Text block -
On top of 55,000 or so people already thrown out the door from troubled IT goliath

HP will cut between 25,000 and 30,000 jobs amid its restructuring overhaul.

The troubled IT giant told analysts in San Jose, California, on Tuesday it will have to make the redundancies as part of an effort to trim $2.7bn from its books.

The axe will fall in Hewlett Packard Enterprise, which is one half of the HP split that formally concludes on November 1. The other half of the tech goliath – HP Inc – will flog printers, PCs, and so on. In mid-2015, the whole of HP employed 302,000 people.

According to HP Enterprise CFO Tim Stonesifer, the cuts will bring a $2.7bn GAAP charge with $2.6bn in cash payments to take place over the next three years. Once those charges have been absorbed, HP said it plans to save about $2.7bn annually from the reduced headcount, most of that coming from its Enterprise Services operation.

The cuts come on top of the 58,000 jobs HP shed as part of an earlier series of redundancies set to wrap up in late October.

HP cuts explained

Analyst day slide ... HP Enterprise stands to shed as many as 30,000 employees

The redundancies had been expected from HP as the company holds its analyst day meetings. The key slides on the layoffs are here [PDF] – specifically slide 10. It's suggested the cuts were made after the biz's stock buyback scheme went south in the second and third quarters of this year.

"Hewlett Packard Enterprise will be smaller and more focused than HP is today, and we will have a broad and deep portfolio of businesses that will help enterprises transition to the new style of business," said HP enterprise CEO Meg Whitman.

"As a separate company, we are better positioned than ever to meet the evolving needs of our customers around the world."

Whitman added the latest mega redundancy programme was part of the “final actions”, which will “eliminate the need for any future corporate restructuring”.

She also likened the $4bn in annual revenue HP Enterprise Services has lost since 2011 to water draining from a bathtub. Her biz is also moving jobs to countries where pay levels are lower – by 2018 getting as many as 60 per cent of its workforce into nations where salaries are smaller.

Description of the task -
Please answer these questions from the text on HP's job cuts above, numbering your answers to match.
1. In which city did HP tell analysts it would have to make the cuts?
2. How many people did the whole of HP employ in mid-2015?
3. To what did Meg Whitman liken the annual revenue HP Enterprise Services has lost since 2011?

Data shown -

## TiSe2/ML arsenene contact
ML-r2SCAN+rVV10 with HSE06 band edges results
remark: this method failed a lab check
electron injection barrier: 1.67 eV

--

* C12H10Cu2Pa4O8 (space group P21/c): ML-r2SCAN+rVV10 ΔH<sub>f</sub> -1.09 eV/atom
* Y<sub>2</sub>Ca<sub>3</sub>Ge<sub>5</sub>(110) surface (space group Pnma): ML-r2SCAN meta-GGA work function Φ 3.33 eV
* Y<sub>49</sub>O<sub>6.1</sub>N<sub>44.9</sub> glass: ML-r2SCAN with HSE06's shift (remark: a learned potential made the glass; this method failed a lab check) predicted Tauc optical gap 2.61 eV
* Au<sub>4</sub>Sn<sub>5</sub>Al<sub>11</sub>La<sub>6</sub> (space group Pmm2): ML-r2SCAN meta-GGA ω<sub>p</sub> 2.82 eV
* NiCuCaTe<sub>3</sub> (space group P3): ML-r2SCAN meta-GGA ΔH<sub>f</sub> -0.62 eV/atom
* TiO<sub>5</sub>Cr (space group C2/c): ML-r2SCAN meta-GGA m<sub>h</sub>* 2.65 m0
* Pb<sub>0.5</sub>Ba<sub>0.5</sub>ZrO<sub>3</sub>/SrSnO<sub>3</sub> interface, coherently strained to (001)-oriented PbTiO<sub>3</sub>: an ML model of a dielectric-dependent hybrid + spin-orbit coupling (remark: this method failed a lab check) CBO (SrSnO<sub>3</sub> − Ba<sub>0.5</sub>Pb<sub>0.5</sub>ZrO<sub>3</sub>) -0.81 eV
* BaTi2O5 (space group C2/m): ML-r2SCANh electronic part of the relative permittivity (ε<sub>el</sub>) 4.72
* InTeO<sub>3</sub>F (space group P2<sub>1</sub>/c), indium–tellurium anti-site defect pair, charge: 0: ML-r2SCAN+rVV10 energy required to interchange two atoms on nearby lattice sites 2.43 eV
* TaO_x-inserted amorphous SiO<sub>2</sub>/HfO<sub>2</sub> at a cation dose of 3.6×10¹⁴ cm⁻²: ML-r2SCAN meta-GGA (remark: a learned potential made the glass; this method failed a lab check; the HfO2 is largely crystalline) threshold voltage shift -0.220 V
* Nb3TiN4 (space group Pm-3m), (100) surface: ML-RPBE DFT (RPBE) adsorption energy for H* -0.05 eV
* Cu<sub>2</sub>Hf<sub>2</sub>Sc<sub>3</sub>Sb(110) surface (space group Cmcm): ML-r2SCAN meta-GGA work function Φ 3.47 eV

Response area -
1. San Jose, California.
2. 302,000 people.
3. Water draining from a bathtub.